William Kunstler Held in Contempt of Court by Justice Kenneth Browne

People v. York, 518 N.Y.S.2d 665 (App. Div. 1987)

William Kunstler was one of the most famous civil rights lawyers of his era. From 1957 until his death in 1995, Kunstler represented a wide variety of prominent defendants, including the Freedom Riders, Jack Ruby, Lenny Bruce, Martin Luther King Jr., and Assata Shakur.

He won an acquittal for the Chicago Seven. He drew up the demands of American Indians at Wounded Knee. He took apart, on cross-examination, a witness’s identification of Kunstler’s defendant as one of the inmates who had murdered a guard during the Attica prison riot. And he lent his services to the mob—according to him, for free, and according to Mafia member and former Kunstler defendant Louis Ferrante, for a hundred grand.
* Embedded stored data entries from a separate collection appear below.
Calculated properties

Within PBEsol, the (101) surface of SrCo2As2 (I4/mmm) (7.4 Å film) is found to have a specific surface energy of 1.04 J m-2.
Within r2SCAN, a neutral vacant N site in cubic Zr3N4 (#220) (supercell of 28 atoms, under nitrogen-rich conditions) (remark: doubtful: it includes the strain energy of another functional's geometry) is found to have an energy of formation of 4.29 eV.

{"formula": "In2Ga5AlP8", "sg": "P3m1", "xc": "GGA-PBEsol", "lattice constant a [Å]": 3.910, "lattice constant c [Å]": 25.87, "density [g/cm³]": 4.136, "mean distance to the nearest neighbour [Å]": 2.387, "shortest distance from P to its first shell of neighbours [Å]": 2.350, "longest distance from P to its first shell of neighbours [Å]": 2.540}
{"formula": "2H delafossite CuGaO2", "case": "biaxial ε∥ = +2%, (0001) plane", "xc": "GGA-PBEsol", "lattice constant a [Å]": 3.030, "lattice constant c [Å]": 11.31, "density [g/cm³]": 6.106, "mean distance to the nearest neighbour [Å]": 1.880, "shortest distance from O to its first shell of neighbours [Å]": 1.837, "longest distance from O to its first shell of neighbours [Å]": 2.010, "expt.": "unstrained CuGaO2 (R-3m): density = 6.034 g/cm³ (X-ray)"}
{"formula": "Ga8Se5S3", "sg": "P3m1, No. 156", "xc": "PBE+D3(BJ)", "lattice constant a [Å]": 3.706, "lattice constant c [Å]": 31.37, "density [g/cm³]": 4.667, "mean distance to the nearest neighbour [Å]": 2.421}
{"formula": "Cd5PbSe6", "sg": "P-3m1, No. 164", "xc": "GGA-PBEsol", "lattice constant a [Å]": 4.024, "lattice constant c [Å]": 19.75, "density [g/cm³]": 7.452, "mean distance to the nearest neighbour [Å]": 2.825}
{"formula": "Au6CdZrSe6", "sg": "R3, No. 146", "case": "biaxial ε∥ = +1.5%, (0001) plane", "xc": "GGA-PBEsol", "lattice constant a [Å]": 7.820, "density [g/cm³]": 8.954, "mean distance to the nearest neighbour [Å]": 2.521, "shortest distance from Cd to its first shell of neighbours [Å]": 2.631, "longest distance from Cd to its first shell of neighbours [Å]": 2.631}
{"formula": "TaWSSe3", "sg": "Pm, No. 6", "case": "uniaxial [100] strain of -1.5%", "xc": "r²SCAN+D3(BJ)", "lattice constant a [Å]": 5.713, "lattice constant b [Å]": 3.354, "lattice constant c [Å]": 12.87, "density [g/cm³]": 8.538, "mean distance to the nearest neighbour [Å]": 2.486, "shortest distance from W to its first shell of neighbours [Å]": 2.407}
{"formula": "CdZnSeTe", "sg": "P3m1", "xc": "GGA-PBE", "lattice constant a [Å]": 4.361, "lattice constant c [Å]": 7.150, "density [g/cm³]": 5.419, "mean distance to the nearest neighbour [Å]": 2.582, "shortest distance from Te to its first shell of neighbours [Å]": 2.673, "longest distance from Te to its first shell of neighbours [Å]": 2.848}
{"formula": "RbC8", "sg": "P6/mmm, No. 191", "case": "uniaxial [0001] strain of -1%", "xc": "DFT-LDA", "lattice constant a [Å]": 4.934, "lattice constant c [Å]": 5.454, "density [g/cm³]": 2.621, "mean distance to the nearest neighbour [Å]": 1.608, "shortest distance from C to its first shell of neighbours [Å]": 1.424, "longest distance from C to its first shell of neighbours [Å]": 1.425}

Computed values

According to DFT (r2SCAN), SrAg2In3 in P6/mmm has a D_calc of 7.30 g/cm3, a formation energy ΔEcp relative to the most competing phases of 33 meV atom⁻¹, a cohesive energy (E_coh) of 2.77 eV per atom and a total density of states (TDOS) at EF of 0.30 per eV per atom.
At the DFT (r2SCAN) level, orthorhombic InMoO4 in Cmmm shows a bulk modulus B of 208 GPa.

Calculated properties

PBEsol predicts that the band of the Hf-N stretch of N bonded to two C and Hf (mixed with the rock of CH3 bonded to C; skeletal bend at N bonded to two C and Hf; 3 modes per cell) at the reacting site after the step Si-H* + Hf(NEtMe)4 → Si-Hf(NEtMe)3* + HNEtMe on Si(100)-(2×1), with one H on each dimer atom (1.2 nm² cell) (remark: the product may have lower forms) has an intensity-weighted band centre (harmonic) of 565 1/cm.
rev-vdW-DF2 predicts that the band of the bend of OH bonded to Si (mixed with the Si-O stretch of OH bonded to Si; motion of the slab's own bonds; the higher in wavenumber of 2 such; one mode per cell) at the reacting site before the step O-H* + SiH2I2 → O-SiH2I* + HI on a-SiO₂ (4.1 OH/nm²) (cell area 1.5 nm²) (remark: such values missed their lab check in r2SCAN+rVV10; one small patch, and a learned potential made the glass; less sure, as it couples to atoms that were held) has a wave number (harmonic) of 852 1/cm.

DFT results

Compound & Symmetry & Method & Distance between nearest cobalt atoms [angstrom] & Minimum Zr–Co interatomic distance [angstrom] & Minimum Co–Pt interatomic distance [angstrom] \\
\hline
Zr$_{2}$Co$_{2}$Pt intermetallic & P4/mbm & r²SCAN & 2.32 & 2.56 & 2.74 \\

Crystal, Space group, experimental value, Functional, Result
trigonal ThCs₂Cl₆, P3̄m1, -, r2SCAN+rVV10 shifted to the HSE06 gap, refractive index n (λ → ∞) 1.72; high-frequency dielectric constant ε∞ 2.95; optical constant n at 589 nm 1.74; optical anisotropy Δn in the long-wavelength limit 0.017; double refraction for 589 nm light 0.018; Abbe number (νd) 44
tetragonal In₂FeS₄, I4̄2m, "In2FeS4 (alloy, Fd-3m): electronic permittivity = 6.8 (far-infrared reflectivity at room temperature)", r2SCAN+rVV10 shifted to the HSE06 gap, refractive index n (λ → ∞) 2.30; high-frequency dielectric constant ε∞ 5.30; optical constant n at 589 nm 2.43; optical anisotropy Δn in the long-wavelength limit 0.053; double refraction for 589 nm light 0.070; direct absorption onset at α = 1 μm⁻¹ 2.49 eV
KTlSe3, Cmc21, -, r2SCAN+rVV10 shifted to the HSE06 gap, refractive index n (λ → ∞) 3.01; high-frequency dielectric constant ε∞ 9.05; optical constant n at 589 nm 3.45; optical anisotropy Δn in the long-wavelength limit 0.703; double refraction for 589 nm light 1.070; direct absorption onset at α = 1 μm⁻¹ 1.06 eV
orthorhombic HgLiI₃, Cmc2₁, -, r2SCAN+rVV10 shifted to the HSE06 gap, refractive index n (λ → ∞) 2.22; high-frequency dielectric constant ε∞ 4.93; optical constant n at 589 nm 2.38; optical anisotropy Δn in the long-wavelength limit 0.166; double refraction for 589 nm light 0.209; direct absorption onset at α = 1 μm⁻¹ 2.75 eV
tetragonal AgK₄Br₅, I4, -, r2SCAN+rVV10 shifted to the HSE06 gap, refractive index n (λ → ∞) 1.70; high-frequency dielectric constant ε∞ 2.88; optical constant n at 589 nm 1.73; optical anisotropy Δn in the long-wavelength limit 0.006; double refraction for 589 nm light 0.005; Abbe number (νd) 33
ZnTe, P63mc, "ZnTe (cubic (-43m), F-43m): refractive index = 2.91 (at 700 nm); ZnTe (sphalerite, F-43m): electronic permittivity = 7.28", r2SCAN shifted to the HSE06 gap with spin–orbit coupling, refractive index n (λ → ∞) 2.72; high-frequency dielectric constant ε∞ 7.42; optical constant n at 589 nm 3.04; optical anisotropy Δn in the long-wavelength limit 0.005; double refraction for 589 nm light 0.004; direct absorption onset at α = 1 μm⁻¹ 2.16 eV
orthorhombic SnSe₂, Ibam, "SnSe2 (CdI2 type, P-3m1): size of the birefringence = 0.38 (single crystal, at 1000 nm); SnSe2 (P-3m1): refractive index = 2.88 (along c), electronic permittivity = 10.7 (in the basal plane, infrared reflectivity)", r2SCAN+rVV10 shifted to the HSE06 gap, refractive index n (λ → ∞) 2.48; high-frequency dielectric constant ε∞ 6.16; optical constant n at 589 nm 2.71; optical anisotropy Δn in the long-wavelength limit 0.296; double refraction for 589 nm light 0.292; direct absorption onset at α = 1 μm⁻¹ 2.64 eV
orthorhombic AuCs₄Br₃, Cmmm, -, r2SCAN+rVV10 shifted to the HSE06 gap, refractive index n (λ → ∞) 1.75; high-frequency dielectric constant ε∞ 3.07; optical constant n at 589 nm 1.81; optical anisotropy Δn in the long-wavelength limit 0.002; double refraction for 589 nm light 0.005; Abbe number (νd) 18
- WPt5 in Cmmm: PET-MAD-S 1.6 (machine-learned potential) cell volume per atom 15.3 Å³ per atom
- tetragonal Sc3AuIn2 in P4/mmm, point defect Sn_In, 1 in 8: MS-B86bl electronic DOS in a window of about ±0.4 eV centered on the Fermi energy 0.795 states/eV per atom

He is pictured here during the trial of Anthony LaBorde and James York, two former Black Panthers convicted of attempted murder in 1982. At one point in the proceedings, his impassioned defense of LaBorde and York led Justice Kenneth Browne to cite him for contempt of court.

In her memoirs, Dengrove wrote that Kunstler’s dedication to his clients was never in question.
“I only defend those whose goals I share,” Kunstler said during a 1970 interview with the New York Times. “I'm not a lawyer for hire. I only defend those I love.”